During the entry of a high-speed train into a tunnel, pressure waves are generated, which increases the loads on the structure of the train and the tunnel and on the equipment inside the tunnel. Furthermore, the instantaneous pressure changes can cause discomfort of the train's passengers. Further, if the tunnel walls are smooth and there is no ballast bed, the compression wave generated due to the train's nose entry can steepen and results in the so-called tunnel-boom at the opposite end of the tunnel. To ensure a safe and comfortable tunnel passage modern high-speed trains are sealed, which involves extra weight and therefore a higher energy consumption of the train. Furthermore, the train velocity is reduced during the tunnel passage.

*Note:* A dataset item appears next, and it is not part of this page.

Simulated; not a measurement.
{"step": "a step that breaks As97–As100 and As103–H248 and forms As100–As103, O145–H248 and Al184–O214, which the search gave in place of As–H–As → As–As + H on a nearby anion, in a cell of charge +1", "site": "one of the stack's own As–As bonds", "place": "1.2 Å into the In₀.₅Ga₀.₅As from interface 1, the upper As-terminated (001) face of In₀.₅Ga₀.₅As under Al₂O₃", "stack": "Al₂O₃ on As-terminated In₀.₅Ga₀.₅As(001)", "model": "The clean cell has 247 atoms and is 11.8 × 11.7 Å in the plane. It repeats 20 Å of In₀.₅Ga₀.₅As and 12 Å of amorphous Al₂O₃, with no vacuum. The cell is a periodic stack of 20 Å of In₀.₅Ga₀.₅As(001), at its own r²SCAN lattice in the plane, and 12 Å of amorphous Al₂O₃, of about 3.2 g/cm³. The alloy is ordered, with In and Ga in alternate planes that are normal to the interface. The channel's two faces have 13 As–Al and 4 As–H bonds, and 4 As–As between their own atoms. The film has just enough oxygen to close every shell. The learned potentials NEP89 and PET-MAD melted the film and cooled it over about 110 ps, with restraints that kept the faces' chosen bonds, the layers and a small dipole, and kept it from crystallising. It was chosen from several such quenches for a clean gap and a weak field in the channel, in r²SCAN. r²SCAN made and undid 12 defects in it, to let it settle, and relaxed its atoms and its period. A real interface has many local structures, and this is only one model. Its faces' As was allowed to bond to the film's metal but not to O, which sets a large dipole. Seven As atoms there are threefold. In HSE06 the film's bands, and probably its defects' levels with them, lie 1.7 eV lower against the channel than on a cation-terminated (001) face, and the barrier for electrons is 1.1 eV in place of 2.8. Measured barriers are nearer the latter.", "method": "Plane-wave PAW DFT in our DFT code, with waves that fade out about a cutoff of 510 eV and end at 561, the one k-point (¼, ¼, ¼) and 0.01 eV of Gaussian smearing. A model of springs sketched routes for this step, with its possible partners and the sides from which they meet. PET-MAD and another learned potential followed those, and proposed 4 routes. The meta-GGA r²SCAN took a single point at each one's top, and relaxed the ends of each, with all atoms free in a fixed lattice. It ran a climbing-image nudged elastic band of five inner images on 2 of them, and the one with about the lowest top is given, with a preference for the named bonds and for low ends. The screened hybrid HSE06 then relaxed that route's ends and band again. The values in the double range-separated hybrid HISS are single points on HSE06's structures. A charge's periodic images are removed by this study's own solution of Komsa and Pasquarello's model for layered dielectrics. A band edge is the bulk's in the same functional, lined up by the potential in its layer. Every functional's start, top and end were solved with a search for lower electronic states. This is one step at one site of one model, and another mechanism can be lower. The energies have no vibrations, tunnelling or temperature.", "known_errors": "Against 10 measured activation energies of H₂'s reaction with dangling bonds and of the H's loss, with zero-point terms, HSE06 was 0.35 eV off on average (16% of their size). That missed our marks, but beat predicting no change between like cases. The others' mean misses were: HISS 0.36 eV (17%), r²SCAN 0.39 eV (18%). At the Si and Ge of a channel, its barriers counted from H₂ in the gas were on average 0.33 eV too low (21%), and its energies to free an H atom 0.48 eV too high (18%). Those are all in Si, SiGe, SiC or SiO₂, and no other material's, passivant's or step's energy was checked. In 48 cases drawn at random, a wider search from another seed found a top over 0.1 eV lower in r²SCAN for 3, by up to 0.18 eV (10% of its barrier). In 46 cases, VASP's r²SCAN barrier on the same structures differed by 0.02 eV on average (1.5%).", "notes": ["The path was begun for the named step, so a more direct one between these ends can be much lower.", "In HSE06 and r²SCAN the step between the relaxed ends differs from its name, as As97–As100 also breaks and As100–H248 is parted at both ends.", "In HSE06 and r²SCAN H248 starts on As103 alone, and not midway in a bond.", "In HSE06 the path passes a well of at least 0.83 eV, so it is more than one step, and only one of its tops was climbed.", "In r²SCAN the path passes a well of at least 0.26 eV, so it is more than one step, and only one of its tops was climbed.", "In r²SCAN another route's end, with the products placed otherwise, lies 0.19 eV under this one's, so the barrier from there is that much higher."], "conventions": "The reaction energy is the end's less the start's. Each is this route's own local minimum, with the reactants or the products side by side, and their lowest form can lie well under it. Atoms keep their numbers in the clean stack, but for added ones and the site's own H, which follow those, and z runs across the layers. Each near atom is given in one periodic image, so a bond may cross the cell's edge. An IAO charge is an atom's charge in our DFT code's intrinsic atomic orbitals. This thin cell's gap is wider than the bulk's, so it can hold a carrier on atoms that it would leave in a thick layer.", "bonds_in_HSE06": {"broken": ["As97–As100", "As103–H248"], "formed": ["As100–As103", "O145–H248", "Al184–O214"]}, "barrier_eV": {"HSE06": 2.38, "HISS": 2.74, "r²SCAN": 2.33}, "reverse_barrier_eV": {"HSE06": 0.36, "HISS": 0.42, "r²SCAN": 0.25}, "reaction_energy_eV": {"HSE06": 2.02, "HISS": 2.32, "r²SCAN": 2.08}, "agreement_of_the_functionals": {"spread_of_the_barrier": "0.41 eV, or 17% of HSE06's barrier", "all_give_the_reaction_energy_one_sign": true}, "paths": {"HSE06": {"distance_along_it_angstrom": [0.0, 1.92, 2.85, 5.13, 7.39, 9.39, 10.06], "uncorrected_energy_eV": [0.0, 0.96, 0.81, 0.13, 0.98, 2.36, 2.0], "lengths_angstrom": {"As97–As100": [2.49, 2.58, 2.49, 2.49, 3.41, 3.59, 3.69], "As100–As103": [4.17, 3.14, 3.53, 4.05, 2.48, 2.56, 2.57], "As100–H248": [2.81, 4.16, 4.96, 2.95, 3.35, 2.54, 2.51], "As103–H248": [1.51, 1.54, 1.55, 1.5, 1.54, 1.77, 2.3], "O145–H248": [3.28, 3.53, 3.69, 3.46, 3.12, 1.28, 0.99], "Al184–O214": [2.63, 2.6, 2.61, 2.62, 2.39, 2.24, 2.19]}}, "r²SCAN": {"distance_along_it_angstrom": [0.0, 1.26, 2.37, 3.92, 4.79, 5.93, 6.62], "uncorrected_energy_eV": [0.0, 1.1, 0.84, 1.32, 1.49, 2.32, 2.06], "lengths_angstrom": {"As97–As100": [2.5, 2.58, 3.34, 3.45, 3.59, 3.59, 3.69], "As100–As103": [4.18, 3.35, 2.49, 2.52, 2.55, 2.58, 2.59], "As100–H248": [2.83, 3.32, 3.21, 3.46, 3.14, 2.56, 2.53], "As103–H248": [1.51, 1.5, 1.52, 1.56, 1.55, 1.79, 2.3], "O145–H248": [3.28, 3.56, 3.58, 2.68, 2.22, 1.27, 0.99], "Al184–O214": [2.62, 2.62, 2.51, 2.35, 2.27, 2.24, 2.2]}}}, "hydrogen's_vibrations_in_r²SCAN": {"moving_atoms_with_all_others_held": ["H248"], "harmonic_modes_per_cm": {"start": [572, 608, 2145], "top": ["931i", 840, 1180], "end": [723, 940, 3081]}, "zero_point_energy_to_add_eV": {"barrier": {"H": -0.081, "D": -0.057}, "reverse_barrier": {"H": -0.169, "D": -0.119}, "reaction_energy": {"H": 0.088, "D": 0.062}}}, "rates": {"about": "Estimates as (kT/h) exp(−barrier/kT), with any zero-point term above, and with no entropy or tunnelling. They are for atoms that already lie as at that end, so the supply of a reactant isn't in them. A barrier under 0.15 eV has none, nor has a path with no top between its ends, or an end that is held or that lies over a dip. The isotope ratio is from the harmonic partition functions of the modes above. An error of 0.1 eV is a factor of 18 at 125 °C, and of 6 at 400 °C.", "forward at 125 °C": {"log10_per_second": {"HSE06": -16.2, "HISS": -20.7, "r²SCAN": -15.5}, "spread_in_decades": 5.2, "rate_over_that_with_D_for_every_moving_H": 2.3}, "forward at 400 °C": {"log10_per_second": {"HSE06": -4.1, "HISS": -6.8, "r²SCAN": -3.7}, "spread_in_decades": 3.1, "rate_over_that_with_D_for_every_moving_H": 1.8}, "reverse at 125 °C": {"log10_per_second": {"HSE06": 10.5, "HISS": 9.7}, "spread_in_decades": 0.8, "rate_over_that_with_D_for_every_moving_H": 4.4}, "reverse at 400 °C": {"log10_per_second": {"HSE06": 11.7, "HISS": 11.3}, "spread_in_decades": 0.4, "rate_over_that_with_D_for_every_moving_H": 2.5}}, "electrons_in_HSE06": {"gap of In₀.₅Ga₀.₅As, eV": 0.52, "start": {"iao_charges": {"H248": 0.0, "As100": -0.14, "As103": -0.12, "O145": -0.89}}, "top": {"iao_charges": {"H248": 0.24, "As100": -0.14, "As103": -0.24, "O145": -0.81}}, "end": {"iao_charges": {"H248": 0.39, "As100": -0.17, "As103": -0.25, "O145": -0.74}}}, "ends_in_HSE06": {"start": [{"atom": "H248", "bonds_angstrom": {"As103": 1.513}}, {"atom": "As100", "bonds_angstrom": {"Ga92": 2.469, "As97": 2.486, "In93": 2.655}, "bond_angles_degrees": [97.0, 97.1, 99.1]}, {"atom": "As103", "bonds_angstrom": {"H248": 1.513, "Al171": 2.443, "Ga96": 2.531, "In95": 2.653}, "bond_angles_degrees": [97.6, 98.4, 102.7, 115.1, 116.2, 120.6]}, {"atom": "O145", "bonds_angstrom": {"Al225": 1.805, "Al171": 1.808, "Al117": 1.829}, "bond_angles_degrees": [95.2, 125.0, 134.7]}], "end": [{"atom": "H248", "bonds_angstrom": {"O145": 0.988}}, {"atom": "As100", "bonds_angstrom": {"As103": 2.567, "Ga92": 2.628, "In93": 2.65}, "bond_angles_degrees": [96.9, 97.3, 102.7]}, {"atom": "As103", "bonds_angstrom": {"Al171": 2.428, "As100": 2.567, "Ga96": 2.692, "In95": 2.693}, "bond_angles_degrees": [92.0, 107.6, 109.4, 109.7, 116.8, 118.1]}, {"atom": "O145", "bonds_angstrom": {"H248": 0.988, "Al225": 1.833, "Al171": 1.924, "Al117": 2.144}, "bond_angles_degrees": [91.1, 94.8, 96.9, 109.7, 124.2, 133.5]}]}, "near_atoms_in_HSE06_angstrom": {"start": {"H248": [-1.05, -0.37, -1.7], "O145": [0.0, 0.45, 1.3], "As103": [-0.07, -1.47, -1.34], "Al171": [0.01, -1.34, 1.1], "As100": [-3.25, 1.21, -0.96], "Al225": [1.45, 1.47, 1.66], "Al117": [-1.21, 1.67, 1.94], "O191": [1.86, -1.7, 1.59], "O151": [-1.47, -1.66, 2.25], "Ga96": [1.94, -0.54, -2.57], "O220": [0.28, 2.71, 2.2], "H106": [1.47, 2.84, -1.08], "O246": [-0.03, -3.29, 1.03], "O247": [2.72, 2.32, 0.91], "In93": [-1.36, 2.34, -2.44], "O243": [2.22, 0.67, 3.04], "O232": [-2.15, 0.84, 3.25], "O201": [-2.33, 2.89, 1.55], "As87": [0.44, 1.0, -3.86], "Al210": [2.93, -0.96, 2.86], "In95": [-1.42, -3.53, -2.32], "Ga92": [-4.27, -0.25, -2.67], "As84": [-2.95, -2.02, -3.83], "In79": [-1.21, -0.56, -5.25], "As97": [-4.9, 3.06, -1.1], "O214": [-4.14, 4.98, 1.63], "Al184": [-4.17, -5.92, 4.12]}, "top, those over 0.1 Å from the start": {"H248": [0.0, 0.0, 0.0], "O145": [0.04, 0.37, 1.23], "As103": [-0.38, -1.1, -1.34], "Al171": [-0.01, -1.5, 1.14], "As100": [-2.3, 0.54, -0.94], "Al117": [-1.4, 1.61, 1.7], "Ga96": [1.93, -0.34, -2.57], "O220": [0.13, 2.65, 2.04], "In93": [-1.28, 2.42, -2.48], "O232": [-2.17, 0.79, 3.15], "O201": [-2.5, 2.9, 1.52], "As87": [0.49, 1.11, -3.94], "Ga92": [-4.13, -0.3, -2.52], "As97": [-4.79, 3.12, -1.04], "O214": [-4.2, 5.03, 1.83], "Al184": [-4.22, -6.01, 3.96]}, "end, those over 0.1 Å from the start": {"H248": [0.05, 0.44, 0.16], "O145": [0.15, 0.37, 1.14], "As103": [-0.37, -1.25, -1.33], "Al171": [0.03, -1.55, 1.05], "As100": [-2.23, 0.47, -0.9], "Al117": [-1.49, 1.66, 1.66], "Ga96": [1.89, -0.41, -2.53], "O220": [0.09, 2.64, 1.99], "O246": [-0.03, -3.42, 1.0], "O232": [-2.15, 0.8, 3.12], "O201": [-2.58, 2.95, 1.54], "Ga92": [-4.15, -0.34, -2.5], "As97": [-4.8, 3.11, -1.03], "O214": [-4.21, 5.08, 1.85], "Al184": [-4.22, -5.99, 3.94]}}, "other_routes_in_r²SCAN": ["Its top lies 0.11 eV over the given one's, and in it As97–As100 also breaks and As100–H248 doesn't change as named."], "run_times": ["r²SCAN relaxation in our DFT code (247 atoms): 162 s on 16 vCPUs (AMD EPYC).", "r²SCAN single point with a search for lower states in our DFT code (247 atoms): 108 s on 32 vCPUs (AMD EPYC).", "sketches of the reaction's routes from a model of springs: 5 s on 2 vCPUs (AMD EPYC).", "searches for saddles and their ends with a learned potential, and not DFT (248 atoms): 29 s on one shared H100.", "r²SCAN single point in our DFT code, 4 runs (248 atoms): 75 to 130 s each on 16 vCPUs (AMD EPYC, Intel Xeon).", "r²SCAN relaxation of a reaction's end in our DFT code, 3 runs (248 atoms): 363 to 557 s each on 16 vCPUs (AMD EPYC 9755, Intel Xeon).", "r²SCAN relaxation of a reaction's end in our DFT code, 4 runs (248 atoms): 14 to 23 s each on one H100.", "search of the reaction's routes with the learned potential PET-MAD (248 atoms): 485 s on 16 vCPUs (AMD EPYC).", "r²SCAN elastic band in our DFT code, 2 runs (248 atoms): 54 to 84 s each on one H100.", "r²SCAN single point with a search for lower states in our DFT code, 3 runs (248 atoms): 14 to 19 s each on one H100.", "HSE06 relaxation in our DFT code (247 atoms): 280 s on 32 vCPUs (AMD EPYC).", "HSE06 single point with a search for lower states in our DFT code (247 atoms): 54 s on one H200.", "HSE06 relaxation of a reaction's end in our DFT code, 2 runs (248 atoms): 19 to 20 s each on one H100.", "HSE06 elastic band in our DFT code (248 atoms): 186 s on one H100.", "HSE06 single point with a search for lower states in our DFT code, 3 runs (248 atoms): 53 to 57 s each on one H100.", "HISS single point with a search for lower states in our DFT code, 3 runs (248 atoms): 68 to 85 s each on one H100.", "HISS single point with a search for lower states in our DFT code (247 atoms): 81 s on one H200.", "r²SCAN displacements of hydrogen in our DFT code, 3 runs (248 atoms): 254 to 369 s each on 16 vCPUs (AMD EPYC)."]}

In the near future, trains are meant to be faster and have double-deck waggons with a large cross-sectional area. Additionally, tunnels will be single-track and double-tube tunnels and will have a small cross-sectional area for each tube. Because of these developments, this pressure-wave issues must be solved by developing a system to damp these pressure waves. To study the pressure waves in model scale, experiments were done in the tunnel-simulation facility Göttingen (TSG), which is a moving-model rig and was built in 2010. The train used is a model of the German high-speed train ICE3 in the scale 1:25 and the tunnel has a length of 10m. It can be equipped with an extended portal, which is meant to have an influence on the first compression wave. The train velocity varied from 37m/s to 46m/s and the pressure inside the tunnel was measured with piezoresistive pressure transducers. Additionally, high-speed particle image velocimetry (high-speed PIV) was used to study the flow field around the train's nose and inside the tunnel portal. The results of the tests with and without tunnel hood show, that the shape of the hood has a big influence on the slope of the pressure. By adjusting number and size of the vents of the hood, the pressure gradient, which is the important factor for the pressure-depending problems, can be reduced by about 45%. The results achieved with the new facility show a high repeatability and reproducibility. The investigation of train-tunnel interaction is more realistic than in conventional wind tunnels. Additional to the pressure changes inside a tunnel, forces on trackside objects induced by a passing train can be studied.